What does one of the winningest basketball players with perpetually slicked-back hair have to do with your big goals in the water?
A surprisingly lot.
By now, you’ve likely read my rambling on the importance of incremental improvement a few times, on the blog, in the newsletter, and in the pages of my mental training workbook for swimmers, Conquer the Pool.
Little wins, especially when they are measurable, targeted and relevant, are jet fuel for motivation and improvement.
But because they look so small… so meaningless… so pointless, swimmers skip by them, preferring to focus on the big overnight results.
Which is too bad.
Because a mindset of sustainable, measurable improvement is the key to success.
Here is how one legendary basketball coach was able to take the simple concept of little wins and develop a system of excellence that produced a rash of NBA titles.
Pat Riley and the Showtime Lakers
At the beginning of the 1986-1987 season, the Los Angeles Lakers coaching staff started tracking the performance of their players. Basically a report card, each performance review included fifteen metrics.
The goal of the review?
To keep players accountable, motivated, and focused improvement.
Each review included all the typical stuff: Shots made, shots missed, fouls committed, rebounds, assists, etc.
The coaching staff, led by Pat Riley and his slicked-back hairdo, who detailed this system in his 1993 leadership book, The Winner Within (Amazon), combined the hard data with “soft” data, including a grade for the effort players put forth in practice and on game day.
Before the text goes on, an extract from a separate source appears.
TiBr4 (space group C2/c) was studied in ML-r²SCAN shifted to the HSE06 gap, where its photon energy at which the direct absorption coefficient reaches 1 μm⁻¹ equals 3.47 eV. Within ML-r²SCAN shifted to the HSE06 gap, Mn₂InCr₃Se₈ (space group R3̄m) is found to have a photon energy at which the direct absorption coefficient reaches 1 μm⁻¹ of 1.71 eV. Within ML-r²SCAN+U shifted to the HSE06 gap, MnTeO₃ (space group Pnma) is found to have a photon energy at which the direct absorption coefficient reaches 1 μm⁻¹ of 4.16 eV. Within ML-r²SCAN shifted to the HSE06 gap, FrTl(BH₄)₂ (space group R3̄m) is found to have a photon energy at which the direct absorption coefficient reaches 1 μm⁻¹ of 5.65 eV. Sc₃TiGa₉Bi₃O₂₄ (space group P2/c) was studied in ML-r²SCAN shifted to the HSE06 gap, where its photon energy at which the direct absorption coefficient reaches 1 μm⁻¹ equals 2.43 eV. Within ML-r²SCAN+rVV10 shifted to the HSE06 gap, HfO₂Br₂ (space group C2/m) is found to have a photon energy at which the direct absorption coefficient reaches 1 μm⁻¹ of 4.07 eV. Mg₂In₂Te₅ (space group P3̄m1) was studied in ML-r²SCAN+rVV10 shifted to the HSE06 gap, where its photon energy at which the direct absorption coefficient reaches 1 μm⁻¹ equals 1.48 eV. Within ML-r²SCAN shifted to the HSE06 gap, Ca₃La₄O₉ (space group R3) is found to have a photon energy at which the direct absorption coefficient reaches 1 μm⁻¹ of 5.29 eV. CsTlF₂ (space group C2/m) was studied in ML-r²SCAN shifted to the HSE06 gap, where its photon energy at which the direct absorption coefficient reaches 1 μm⁻¹ equals 4.85 eV. BaBi3Sm3YO12 (space group P1) was studied in ML-r²SCAN+U shifted to the HSE06 gap, where its photon energy at which the direct absorption coefficient reaches 1 μm⁻¹ equals 1.49 eV. Within ML-r²SCAN+rVV10 shifted to the HSE06 gap, In₂TeSe₂ (space group I4₁md) is found to have a photon energy at which the direct absorption coefficient reaches 1 μm⁻¹ of 2.29 eV. Na₂Ca₆Mn₂Ru₂O₁₇ (space group P6₃/mmc) was studied in ML-r²SCAN+U shifted to the HSE06 gap, where its photon energy at which the direct absorption coefficient reaches 1 μm⁻¹ equals 2.30 eV. Within ML-r²SCAN+rVV10 shifted to the HSE06 gap, ZrTa₂O₇ (space group P1̄) is found to have a photon energy at which the direct absorption coefficient reaches 1 μm⁻¹ of 4.97 eV. SrSi₂B₇O₁₃F₅ (space group C2/c) was studied in ML-r²SCAN shifted to the HSE06 gap, where its photon energy at which the direct absorption coefficient reaches 1 μm⁻¹ equals 9.02 eV. KTl(BH4)2 (space group R-3m) was studied in ML-r²SCAN shifted to the HSE06 gap with spin–orbit coupling, where its photon energy at which the direct absorption coefficient reaches 1 μm⁻¹ equals 5.29 eV. Within ML-r²SCAN shifted to the HSE06 gap, LiMgGaMo3O12 (space group P-1) is found to have a photon energy at which the direct absorption coefficient reaches 1 μm⁻¹ of 5.15 eV. PbHfGe2O7 (space group C2) was studied in ML-r²SCAN shifted to the HSE06 gap with spin–orbit coupling, where its photon energy at which the direct absorption coefficient reaches 1 μm⁻¹ equals 4.49 eV. Within ML-r²SCAN shifted to the HSE06 gap, CaOsF6 (space group R-3) is found to have a photon energy at which the direct absorption coefficient reaches 1 μm⁻¹ of 2.53 eV. H19C29SN4O2F7 (space group Pmc21) was studied in ML-r²SCAN+rVV10 shifted to the HSE06 gap, where its photon energy at which the direct absorption coefficient reaches 1 μm⁻¹ equals 2.90 eV. Within ML-r²SCAN+rVV10 shifted to the HSE06 gap, V₂H₁₀Se₁₀O (space group P4/nbm) is found to have a photon energy at which the direct absorption coefficient reaches 1 μm⁻¹ of 1.82 eV. Within ML-r²SCAN shifted to the HSE06 gap, Na₂₁Li₃Br₇ClO₈ (space group Pm3̄m) is found to have a photon energy at which the direct absorption coefficient reaches 1 μm⁻¹ of 3.96 eV. UVS₅ (space group Pbcm) was studied in ML-r²SCAN+U shifted to the HSE06 gap, where its photon energy at which the direct absorption coefficient reaches 1 μm⁻¹ equals 1.36 eV. RaCoMo₂P₆O₂₂ (space group Pnma) was studied in ML-r²SCAN+U shifted to the HSE06 gap, where its photon energy at which the direct absorption coefficient reaches 1 μm⁻¹ equals 2.31 eV. BaMnO4 (space group P212121) was studied in ML-r²SCAN+U shifted to the HSE06 gap, where its photon energy at which the direct absorption coefficient reaches 1 μm⁻¹ equals 1.76 eV. Tl₂SrBr₆ (space group P2₁/c) was studied in ML-r²SCAN+rVV10 shifted to the HSE06 gap, where its photon energy at which the direct absorption coefficient reaches 1 μm⁻¹ equals 2.28 eV. FeCrSb₄O₁₂ (space group P1) was studied in ML-r²SCAN+U shifted to the HSE06 gap, where its photon energy at which the direct absorption coefficient reaches 1 μm⁻¹ equals 1.96 eV. Within ML-r²SCAN shifted to the HSE06 gap, Sc4O3N2 (space group Cmcm) is found to have a photon energy at which the direct absorption coefficient reaches 1 μm⁻¹ of 3.39 eV. Sn₂CuPaSe₅ (space group Cmc2₁) was studied in ML-r²SCAN shifted to the HSE06 gap with spin–orbit coupling, where its photon energy at which the direct absorption coefficient reaches 1 μm⁻¹ equals 1.33 eV. AcInGeBr₆ (space group P312) was studied in ML-r²SCAN+rVV10 shifted to the HSE06 gap, where its photon energy at which the direct absorption coefficient reaches 1 μm⁻¹ equals 3.76 eV. Within ML-r²SCAN+rVV10 shifted to the HSE06 gap, Rb₅NbO₄F₂ (space group Amm2) is found to have a photon energy at which the direct absorption coefficient reaches 1 μm⁻¹ of 5.84 eV. Within ML-r²SCAN shifted to the HSE06 gap, Ba₂(CO₂)F₂ (space group P3̄m1) is found to have a photon energy at which the direct absorption coefficient reaches 1 μm⁻¹ of 6.54 eV. Y₂SiWO₈ (space group I4̄) was studied in ML-r²SCAN shifted to the HSE06 gap, where its photon energy at which the direct absorption coefficient reaches 1 μm⁻¹ equals 4.79 eV.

At first, these little performance reviews were used to compare Laker players against one another.
But even though this seemed like an easy way to generate healthy competition, the coaches soon realized that comparing Kareem Abdul-Jabber or Magic Johnson, first-ballot Hall of Famers, to back-ups and second-stringers didn’t make sense.
“It doesn’t matter how hard I try,” one back-up player noted, “when I’m compared to Kareem or Earvin, I’m going to look like dogmeat.”
The coaches shifted the comparisons in two directions.
Compare performance against comparable players on other teams
First, the metrics were lined up against players on other teams.
But more specifically, the most comparable opposing player. The starting center on the Lakers was compared against the opposition’s starting center. Starters versus starters. Role players versus role players.
“We began comparing them to people on opposing teams with similar positions and similar role definitions,” says Riley. “Our starting point guard against everyone else’s. Our first reserve power forward against everyone else’s.”
The power in this kind of comparison-making was that it gave every player on the team, from the Hall of Famers to the bench-warmers, a clear metric upon which to measure their performance, to motivate themselves towards, and to feel like they were contributing to the overall success of the team.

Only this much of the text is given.